If the failure of “Little Dog” is any indication, it appears the so-called gay play on Broadway has gone the way of lawyer dramas and frothy sex comedies, and likewise, been usurped by television. This is thanks not only to “Will & Grace” but more important, the constant homophilic output of Bravo, Logo, Showtime and even HBO and IFC with their airing of films like “Brokeback Mountain” and “The Celluloid Closet,” respectively.

The business minds behind Beane’s stage comedy about an in-the-closet movie star clearly were blindsided by the sea change in audience taste.

“I thought a comedy would be a big draw,” says Susan Dietz, a lead producer on “Little Dog.” “When we first started marketing, we called it the funniest show in town.” After all, the production had not one but two rave reviews from the New York Times’ Ben Brantley, who compared Beane to Noel Coward and Philip Barry.

The play’s satirical take on our culture’s media-manipulated icons made it a hot ticket in its original Off Broadway run at Second Stage in fall 2005 and gay auds were certainly a large constituency among ticket-buyers. “I know, because the lines to the men’s room were really long and that never happens,” says S.S. artistic director Carole Rothman.

But on Broadway, “Dog” played to less than 60% capacity most weeks.

“Maybe I don’t know the gay audience as well as I thought,” says the show’s publicist, Richard Kornberg. “Gays appear to be more supportive of a camp figure like Edie Beale than actual gay characters,” he adds, referring to the new Broadway musical “Grey Gardens,” known among Rialto wags as “Gay Gardens.”

As Rothman and Kornberg agree, however, the obvious difference here is that 1) unlike Broadway, Second Stage produces limited engagements in a small theater, and 2) “Little Dog” is a play while “Grey Gardens” is a musical, the last legit animal not to be cloned ad nauseam on cable TV and in cineplexes everywhere.

While online theater chat sites bemoan the Oscar snub of “Dreamgirls,” Broadway producers should pray that movie tuners continue to struggle in Hollywood. Aside from the very occasional screen hit, the experience of the musical can still only be satisfied by going to the theater.

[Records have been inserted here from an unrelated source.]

This document contains no calculations or measurements, only machine-learned estimates of what each named method would give. Some random noise has been added.

In this work, the neutral binding energy (referenced to the two isolated neutral defects, positive if pairing is favoured) for P occupying one Sb site with the Si_Sb substitutional defect as its nearest neighbour in GaSb at the surrogate HSE06 level is 0.0 eV.
Checked the surrogate HSE06 neutral-pair binding energy for Cd occupying one Sn site next to one Bi atom in place of a host O atom in SnO and got 0.6 eV.
According to surrogate HSE06, the pair binding energy (neutral charge states, negative if unbound) for the nearest-neighbour configuration of one Si atom in place of a host Cu atom and the Ga_Cu substitutional defect in cuprite Cu2O equals about 1.4 eV.
Applied to the Pt_Al substitutional defect next to one Hf atom in an interstitial position in wurtzite AlN, surrogate HSE06 gives the pairing energy (isolated neutral defects minus neutral pair, positive if bound) as about 4.58 eV.
According to surrogate HSE06, the neutral complex binding energy for the first-neighbour pair formed by Mg on the Te sublattice and the Sc_Te substitutional defect in monolayer MoTe2 equals about 0.9 eV.
The surrogate HSE06 value of the pairwise binding energy for a single Si atom replacing O paired with N occupying one O site at nearest-neighbour distance in Hf0.5Zr0.5O2 in hafnia's polar orthorhombic form, with Hf and Zr in alternate (001) planes (remark: all defects neutral) is 1.23 eV.
If surrogate HSE06 is used for the nearest-neighbour pair of substitutional Fe on the Ga site and one Ta atom in an interstitial position in zinc-blende GaAs, the resulting pair binding strength (energy by which the neutral pair lies below its separate neutral constituents) is 2.4 eV.
The surrogate HSE06 data give the defect-pair binding energy (all species neutral, positive for attraction) for one B atom in an interstitial position next to a single La atom replacing Ga in GaN (P63mc) as 0.7 eV.
Checked the surrogate HSE06 binding energy (neutral pair relative to its separate neutral parts, positive if bound) for the nearest-neighbour pair of one S atom in an interstitial position and an interstitial Ni atom in ZrO2 and got 2.59 eV.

The hunger of gay men to see their lives reflected onstage and in other entertainment forms has been diminished by increased visibility in mainstream culture.Rothman isn’t so sure gays are a natural bet anymore. She compares the shift to casting trends: “I’ve noticed recently that actors don’t want to be labeled as black, Hispanic, gay, whatever. I’m seeing that now a bit with audiences, too. They don’t want to be ghettoized. It’s a feeling of ‘I’m just a person. Don’t label me.’ ”

Comedy? Not Tonight!

In the final analysis, “Little Dog” might have succumbed to a more pervasive marketing liability than either “gay” and/or “nonmusical.”

According to Dietz, her record-producer friend Clive Davis cautioned her about promoting Beane’s play as a laugh riot. “If I want to go to a comedy, I’ll go to a movie,” he opined.

Charles Busch’s “The Tale of the Allergist’s Wife,” from the 2000-01 season, is the last flat-out comedy to recoup.

“It’s difficult for a play that’s just a fun evening,” says Busch, who returns to the fray this March with his new laffer, “Our Leading Lady,” at Manhattan Theater Club. “It’s hard for people to spend that kind of money.”

Meanwhile, many recent original dramas, from “Proof” and “Doubt” to “Topdog/Underdog” and “The Pillowman” crossed into the black. In some cases, there were stars involved. Or buzz from London. Or awards exposure. (Think about it: When’s the last time a comedy ever won the Tony, much less the Pulitzer?)

Over at the Theater Development Fund, exec director Victoria Bailey offers a sobering observation on comedies, gay or straight: “If audiences want just to be entertained, they go to a musical. You go to plays for something meaty. It plays into that prestige thing.”

That view is echoed by the continued appeal for Broadway auds of Eugene O’Neill, for example, and of the high-minded fare often imported from Britain.

” ‘The History Boys’ was successful because it married the intellectual with the really entertaining,” Bailey notes.